James’ primary education would become interrupted by a December 1856 race riot started by white vigilantes forced the school to close. This rebellion momentarily truncated black educational opportunities in Nashville until Union forces occupied the city in February 1862. In the interim under the direction of free black teacher, Rufus Conrad, the Napier family and several other free black families sent their children to Ohio to continue their schooling.
J.C. Napier enrolled in historically black Wilberforce College in 1859 before transferring to integrated Oberlin College. Returning to Nashville without a degree in 1867, the city was still held by Union forces. The ambitious future civil rights activist began to get involved with Republican Party politics.
John Mercer Langston, an Ohio free black and a friend of Napier’s father, visited Nashville to speak to the victorious African American Union troops who had defeated the Confederates at the Battle of Nashville and to deliver an Emancipation Day address. Langston, who became a Republican Congressman and the founding Dean of Howard University School of Law, later invited J. C. Napier to attend the law school under his mentorship. After receiving his law degree in 1872, Napier returned to Nashville starting his own law practice. In 1873, he married Langston’s daughter, Nettie.
From 1878 to 1885, he served on Nashville’s City Council becoming the first African American presiding councilmember. Napier used his influence in the heart of black political struggles to author legislation instrumental in the hiring of black public school teachers, black detectives, and assisting in the organization of Nashville’s fire engine company. He later lost his Council seat as his Republican Party altered from advocating blacks’ rights.
In 1904, Napier used his own savings to establish One-Cent Savings Bank (Citizens Savings Bank & Trust Company), the nation’s first bank owned and operated by African-Americans. J.C. Napier served as president of the National Negro Business League (NNBL) founded by his long time friend, Booker T. Washington, opening a chapter in Nashville in 1905.He helped organize the 1905 Negro strike against Nashville’s segregated streetcar service. Using his powerful influence, Napier presided over the Nashville Negro Board of Trade, and board of trustees for Fisk and Howard Universities, and he was instrumental in the drive to establish the Tennessee Agricultural and Industrial State Normal School for Negroes (now Tennessee State University).

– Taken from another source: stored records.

Ca3Pd3Sn in Cmcm by r²SCAN → intensity reflection coefficient at 450 nm 47 %, intensity reflection coefficient at 550 nm 47 %, intensity reflection coefficient at 633 nm 58 %, intensity reflection coefficient at 650 nm 60 %
Ta2PtS5 in Cmcm by r2SCAN+rVV10 → shortest Pt–S bond length 2.37 Å, shortest Ta–S bond length 2.46 Å
Rb2NbI2Cl4 in Fmmm by r2SCAN+rVV10 → mean Bader atomic volume of rubidium 29.3 Å^3, mean Bader atomic volume of niobium 13.0 Å^3, mean Bader atomic volume of iodine 45.9 Å^3, mean Bader atomic volume of chlorine 32.6 Å^3
TaNb4S8 in P6_3/mmc by r²SCAN → net magnetization 0.052 T, spin polarization of the density of states at the Fermi level 87 %
CsSb4O6Br in P6/mmm by r2SCAN with spin–orbit coupling → valence-band spin splitting 0.00 meV, spin-splitting parameter α of the valence band 0.00 eV Å, spin-splitting energy ΔE (CB) 0.00 meV, conduction band spin splitting parameter α_c 0.00 eV Å
SrMgZn10 in Pmmm by r²SCAN → intensity reflection coefficient at 450 nm 72 %, intensity reflection coefficient at 550 nm 69 %, intensity reflection coefficient at 633 nm 66 %, intensity reflection coefficient at 650 nm 66 %
Ba2TiS4 in I4/mmm by r2SCAN+rVV10 → electron effective mass in the ab plane 0.16 m0
YIr6Ge3Si in P-6m2 by r²SCAN → average Bader charge of Y 1.84 e, average Bader charge of Ir -0.76 e, average Bader charge of Ge 0.40 e, average Bader charge of Si 1.49 e
Nb2PdAl in P4/mmm by r²SCAN → formation energy per atom -0.38 eV/atom
C6H4CuN6O4 in C2/m by r2SCAN+rVV10 → rate of change of the band gap with pressure 6.3 meV/GPa, computed volume deformation potential of the band gap a_V -0.11 eV, computed logarithmic volume derivative of the minimum direct bandgap -0.13 eV, d ln μ/d ln V of the magnetic moment μ -0.11, bulk modulus 17.8 GPa
Mg2RhGa8 in P4/mmm by r²SCAN → shortest Rh–Ga bond length 2.52 Å, NN Ga–Ga separation 2.85 Å, shortest Mg–Ga bond length 2.90 Å
SrGeS3 in C2/m by r2SCAN+rVV10 → energy separation ΔE to the next valence band 0.51 eV
ZrFeB4 in Cmmm by r²SCAN → volume 8.8 Å³/atom
Sn(PF6)F in P1 by r2SCAN+rVV10 shifted to the HSE06 gap → E_onset (direct absorption, α = 1/μm) 6.39 eV, computed absorption edge offset above E_g 0.15 eV, E_onset (direct absorption, α = 10/μm) 6.72 eV, α_dir(589 nm) 0.00 per μm, ideal solar conversion efficiency of a 0.5 micron thick PV cell without phonon-assisted absorption 0.0 %
Cs4AuI3 in Cmmm by r2SCAN+rVV10 → Cs 5p electron count per atom (filled states) 6.0, occupied Cs 5p band center relative to the valence band maximum -7.33 eV, Au 5d electron count per atom (filled states) 10, occupied Au 5d band center relative to the valence band maximum -0.95 eV, I 5p electron count per atom (filled states) 5.7, occupied I 5p band center relative to the valence band maximum -0.85 eV
Ca2MgMnSe4 in P2/m by r²SCAN → mean Bader atomic volume of calcium 13.5 Å^3, mean Bader atomic volume of magnesium 6.3 Å^3, mean Bader atomic volume of manganese 13.0 Å^3, mean Bader atomic volume of selenium 34.6 Å^3
Hg3PaTe2Cl6 in P2_1/c by r2SCAN+rVV10 → tellurium electric field gradient (V_zz) -17.6 ×10²¹ V/m², (V_xx − V_yy)/V_zz at the Te site 0.23
CaMn7O12 in Im-3 by r2SCAN+U → imaginary part of the dielectric constant due to interband transitions at 0.5 eV 7.8, imaginary part of the dielectric constant due to interband transitions at 0.75 eV 9.3, imaginary part of the dielectric constant due to interband transitions at 1 eV 7.9, imaginary part of the dielectric constant due to interband transitions at 1.25 eV 4.5, imaginary part of the dielectric constant due to interband transitions at 1.5 eV 2.7, imaginary part of the dielectric constant due to interband transitions at 2 eV 2.4
BaYInBr6 in P-31c by r2SCAN+rVV10 → average Bader charge of Ba 1.58 e, average Bader charge of Y 2.09 e, average Bader charge of In 0.78 e, average Bader charge of Br -0.74 e
Pb5V3O12F in P6_3/m by r²SCAN → computed E_g (direct) 3.33 eV, bandgap calculated with spin–orbit coupling (SOC) 3.03 eV
CsKAsP2 in Fmmm by r2SCAN+rVV10 → As 4p electron count per atom (filled states) 3.7, occupied As 4p band center relative to the valence band maximum -3.14 eV, P 3p electron count per atom (filled states) 3.8, occupied P 3p band center relative to the valence band maximum -3.24 eV
Ba2VO4 in P2_1/c by r2SCAN+U → spacing between the uppermost valence band and the next one of like spin 0.00 eV
LaZn2Si2 in I4/mmm by r²SCAN → formation energy per atom -0.47 eV/atom
HfSnS4 in P2/m by r2SCAN+rVV10 → average Bader charge of Hf 2.27 e, average Bader charge of Sn 1.70 e, average Bader charge of S -0.99 e
Ti5Ir3 in P4/mmm by r²SCAN → Ti-3d N(E_F) per eV per Ti atom 0.52, Ir-5d N(E_F) per eV per Ir atom 0.43
La5AgSn2 in I4/mmm by r²SCAN → tin electric field gradient (V_zz) 8.59 ×10²¹ V/m², (V_xx − V_yy)/V_zz at the Sn site 0.45
ordered La2Br2.5Cl0.5 in C2/m by r2SCAN+rVV10 (remark: metallic, and in good metals electrons carry most of the heat) → K/G 2.22, speed of sound (longitudinal) 3.11 km s⁻¹, transverse elastic wave velocity v_t 1.65 km s⁻¹, Debye velocity 1.84 km s⁻¹, Debye temperature 175 K, κ_L,min 0.36 W m-1 K-1
half-Heusler MnPtSn in F-43m by r²SCAN → bare Drude plasma energy 6.36 eV, lowest volume plasmon energy E_p 1.98 eV, width Δ(ħω) of the transparency band above the plasmon 0.00 eV, −ε′/ε″ (633 nm) 0.11, solar absorptance α_s (opaque) 38 %, daylight transmission at 10 nm thickness 49 %
Cs2KVOF5 in I4mm by r2SCAN+U → in-plane (ab) hole effective mass 35 m0
Cs2AgAt5 in Fmmm by r2SCAN+rVV10 → formation energy per atom -0.82 eV/atom
Y3SbTe2 in Immm by r2SCAN+rVV10 → bandgap calculated with spin–orbit coupling (SOC) 0.00 eV
NbCr2Pt8 in Immm by r²SCAN → ω_p 2.88 eV, RMS Fermi velocity 3.58 ×10⁵ m/s, figure of merit ρ_0λ 23.7 ×10⁻¹⁶ Ω m², lowest free-carrier plasma energy 2.42 eV, largest intraband plasma frequency 3.29 eV, product of bulk resistivity and mean free path (ρ_0λ) along the optimal axis 18.0 ×10⁻¹⁶ Ω m²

During his return to Washington D.C, Napier became the first black non-janitorial employee at the Treasury Department as a State Department Clerk. In 1911, upon the recommendation of his friend Booker T. Washington, James Napier was appointed the Register of the Treasury under President William Howard Taft, the highest governmental position then available to African Americans. A position that allowed his signature to appear on all federally printed paper money. He held patronage appointments under Presidents Grant, Hayes, Garfield, and Arthur.
In 1913, he resigned in protest of President Woodrow Wilson’s federal order of the institution of segregation practices among federal employees in Washington. Consequently, the American government stopped its practice of appointing black men to be Register of the Treasury.
After returning to Nashville, Napier remained active in the promotion of the welfare of the black community in Nashville. Serving on the Nashville Housing Authority and remaining a cashier at his bank even until his death. Fisk University honored him with a honorary doctorate law degree. Week-long funeral services at the Fisk University Memorial Chapel, after his death on April 21, 1940. Napier’s remains are interred in Greenwood Cemetery, the second oldest African-American cemetery in Nashville. Today, a public housing project in Nashville is named for James (J.C.) Carroll Napier, Nashville’s Negro Political Banker.